Sunday, 6 November 2011

Cheese and Mustard (1940’s) 74

Every now and then, in the pantry the last lump of cheese would be going dry and crumbly, but it was still all used, very very rare for good food to be wasted back then.

I'm not talking about the fiddly bits of cheese you see in the shops and super markets these days all fancy wrapped and stamped with a sell by date.  This was a real wedge off a whole round block of Cheshire and Cheddar Cheese, probably fifteen or twenty times the size mentioned above.

When mother got down to the last lump of dry cheese, there was a number of ways of using it up.
It got put on toast and grilled, or for a change (preferably Cheddar) put in the bottom of a sauce pan along with some milk heated and melted into sticky almost runny glue with liberal shakes from the pepper pot then that poured or ladled onto toast. I must say that at this stage if it was left to go cold it would resemble a piece of leather; you really could nail it on the soul of ya boot.

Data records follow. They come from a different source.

Simulation summary

## orthorhombic scandium dihydride [#62]
PBE results
total magnetic moment per atom: 0.00 Bohr magnetons per atom

## NaLiCrO4 [Cmcm]
r²SCAN results
total magnetic moment per atom: 0.00 Bohr magnetons per atom

## orthorhombic Ba2SrZrO5 [#44]
HSE06 results
total magnetic moment per atom: 0.00 Bohr magnetons per atom

## cubic Ta6AuSn [#200]
PBE results
total magnetic moment per atom: 0.00 Bohr magnetons per atom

DFT results

crystal  symmetry  system  functional  remark  result
Al2BAs3  I-4m2, No. 119  (001) plane strained biaxially by -0.75%  GGA-PBEsol  -  strain energy 1.010 meV atom⁻¹; avg. in-plane stress (+ = tension) -1.099 GPa
In4BAs2PSb2  Cm, No. 8  -  optB88-vdW  doubtful: it includes the strain energy of another functional's geometry  energy of mixing ΔE_mix (reference states: In4BAs3Sb2 and In4BP3Sb2, both in space group Cm) 5.702 meV atom⁻¹
Ta2ZnAl  Amm2, No. 38  -  HSE  -  heat of formation -0.17 eV atom⁻¹
barium calcium tungsten oxide (Ba2CaWO6)  C2/m, No. 12  +2% axial strain along [001] at fixed cross-section  GGA-PBEsol  -  total (electronic + ionic) dielectric constant 30.2
Ca2Ag3Sn  R-3m, No. 166  -  GGA-PBEsol  -  minimum optical phonon frequency ω_min at the Γ point (imaginary modes negative) 63.87 cm-1; ρ_ph(300 K) in the ab plane 23.27 micro-ohm cm; phonon-limited resistivity along the c axis at 300 K 14.15 micro-ohm cm; λ 0.336; conduction-electron mean free path at 300 K 8.996 nm
AlZrSiN  P63mc  on the lattice of AlTiSiN  r²SCAN  -  ⟨d_NN⟩ 2.175 angstrom; average nearest-neighbor distance at the 3-coordinate Zr site 2.386 angstrom
LiMgAuSe2  Pccm  -  r²SCAN  -  orientationally averaged effective hole mass (harmonic average) 0.676 m0
CaSiSeO6  P312  on the lattice of CaGeSeO6  r²SCAN  -  minimum optical phonon frequency ω_min at the Γ point (imaginary modes negative) 177.5 cm-1; mean high-frequency relative permittivity 3.379; long-wavelength index of refraction (isotropic average) 1.838; extraordinary minus ordinary refractive index -0.198
Ru2AgGa4  I4/mmm, No. 139  -  GGA-PBEsol  -  heat of formation -0.14 eV atom⁻¹
Ti7Mo  P4/mmm, No. 123  -  HSE  -  calculated energy gap 0.00 eV
MgBeSn2P2As2  P1  -  HSE  -  a 5.699 angstrom; b-axis length 5.704 angstrom; unit-cell parameter c 7.009 angstrom; crystal density 4.278 g/cm^3; ⟨d_NN⟩ 2.347 angstrom; shortest center-to-vertex distance in the Be coordination polyhedron 2.197 angstrom
Cu2HgSiSTeSe2  Cm, No. 8  -  GGA-PBEsol  -  G_VRH 25.28 GPa; E_VRH 67.48 GPa; Γ-point frequency of the computational cell's topmost phonon branch 449.4 cm-1; energy of mixing ΔE_mix (reference states: Cu2HgSiSSe3 and Cu2HgSiSTe3, both in space group Cm) 4.460 meV atom⁻¹; Voigt-Reuss-Hill Poisson ratio ν_VRH 0.335; polycrystalline longitudinal elastic wave velocity v_l 4.035 km s⁻¹
PbSi3C3Sn  Pm, No. 6  (001) plane strained biaxially by +2%  mBEEF  -  volume 16.3 Å³ per atom
CaWSeO3  P1, No. 1  -  GGA-PBEsol  -  bulk modulus K 60 GPa
Sc3CuO6  P-1, No. 2  (010) plane strained biaxially by +1.5%  r²SCAN  doubtful  mean high-frequency relative permittivity 6.056; long-wavelength index of refraction (isotropic average) 2.461
Ti3MnFe2  P4/mmm  at 4 GPa  GGA-PBEsol  -  total magnetic moment per atom 0.05 μ_B/atom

Crystal  Space group  System  Theory  Remark  Result
monoclinic Sc₄OsCl₄  C2/c  (110)-oriented surface, 15.9 Å slab  OFR2  doubtful: it includes the strain energy of another functional's geometry  surface energy 0.24 J/m2
rhombohedral YGaSe₂  R-3m  (11-20)-oriented surface, 10.1 Å slab  BEEF-vdW  doubtful: it includes the strain energy of another functional's geometry  surface energy 0.66 J/m2
trigonal Ca₃Cu₂Zn₂P₄  P-3m1  Sb(P) defect (3-fold site), 1-in-12 replacement  r2SCAN+D3(BJ)-ATM  -  theoretical gap between filled and empty levels 0.052 eV
monoclinic RhNbO₄  P2/c  (010)-oriented surface, 11.4 Å slab  DFT (PBEsol)  -  electron affinity 5.71 eV
trigonal MgZn₅S₅Se  P3m1  V(Se)⁰ defect, supercell size: 48 atoms, reference: pure elements  DFT (r2SCAN)  -  formation energy 3.83 eV
Rb5Cl4I  I4/mmm  -  DFT (PBEsol)  -  elastic Debye temperature 153.4 K
monoclinic Y₄SiPSe₂  P2/m  -  PET-OMat-S (machine-learned potential)  -  shear modulus (Hill average) 46.42 GPa; Young's modulus (Hill average) 114.6 GPa; Poisson's ratio (Hill average) 0.235; longitudinal speed of sound in a polycrystal 5.214 km/s; transverse speed of sound in a polycrystal 3.069 km/s; elastic Debye temperature 350.5 K
IrBiP  P21/c  -  HSE12s  -  theoretical smallest direct gap 0.591 eV
A15 Mo₃Ge  -  -  SCAN+rVV10  -  density of states within about 0.4 eV of the Fermi level 0.477 states/eV per atom
tetragonal TaW₂Mo  P4mm  Mo(W)⁰ defect (14-fold site), 32-site supercell  MS0  -  density of states within about 0.4 eV of the Fermi level 0.435 states/eV per atom
tetragonal Cd₂OSe  I-42d  (110)-oriented surface, 7.9 Å slab  r2SCAN+D4  -  electron affinity 4.66 eV
MoCuAl4  P4/mmm  (101) surface, 10.1 Å film  hybrid DFT (HSE06)  doubtful: it includes the strain energy of another functional's geometry  surface energy 1.40 J/m2
Sc2CoSi2  C2/m  (010) surface, 7.8 Å film  MS-B86bl  -  work function 3.95 eV
La2YPt2  P4/mbm  neutral Pt vacancy, 30-atom cell, from the pure elements  r2SCAN+SOC  doubtful: it includes the strain energy of another functional's geometry  formation energy 2.68 eV
rhombohedral Ca₂RuAgO₆  R3  V(Ag)⁰ defect, supercell size: 40 atoms, reference: pure elements  MS1  doubtful: it includes the strain energy of another functional's geometry  formation energy 1.22 eV
Au₅Al  -  (10-10)-cut slab, t_film ≈ 13 Å, surface ∥ parent {11-20}_hex, Hg replacing the outermost Au  HISS  -  density of states within about 0.2 eV of the Fermi level 0.268 states/eV per atom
Task: estimate the LAK on r2SCAN geometries result for an O atom (bonded to 1 Ga and 2 Zn; 2.74 Å from the defect) at an O vacancy holding two H (charge +2; as one H on metal and a hydroxyl; the missing O was bonded to 2 Ga and 1 Zn; nearest metals Ga at 1.8 Å, Ga at 1.9 Å, Zn at 2.5 Å, Zn at 3.9 Å and Ga at 3.9 Å) in amorphous InGaZnO4 (remark: such values missed their lab check; a learned potential made the glass).
Answer: ¹⁷O C_Q 5.58 MHz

At the PBE level, ordered AlP0.875Sb0.125 (Cm) shows an average of the 4 shortest interatomic distances from the Al site of 2.424 Å.

According to PBEsol, GaAlScN3 (Cm) has an average of the 4 shortest interatomic distances from the Al site of 1.931 Å.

Another cheese dish father liked and he did it right on his plate, at tea time, again it would be the same crumbly Cheshire type Cheese. He would break and crumble the cheese over his plate, spread a half a tea spoonful of powdered mustard over it, then with the back of his fork, mash it all together with enough vinegar to make it all into a paste which would be spread onto hot muffins or toast.

He loved it but as kids it was a bit too hot for us, (it would blow our heads off)  I have tried it occasionally over the years since, not many households keep Colman’s Mustard Powder on the pantry shelves these days.


On the subject of mustard, a number of tins of dried mustard powder were always kept in stock for emergencies, (we have a tin in our pantry right now). On a number of occasions the vet has applied a mustard plaster on a cow back when she has had a difficult calving,  or slipped and hurt her back, it’s a tin of mustard mixed into a paste with a bit of warm water and spread onto a large square of brown paper then applied to the cows loin area or where ever a bit of heat was wanted.

  This was also often used on the man of the house if he had a bad or aching back, it is surprising how much heat it generates when its on your skin and protected with the old shiny brown paper glued on with the mustard. (I speak from experience)  



Cheese – milk’s leap toward immortality.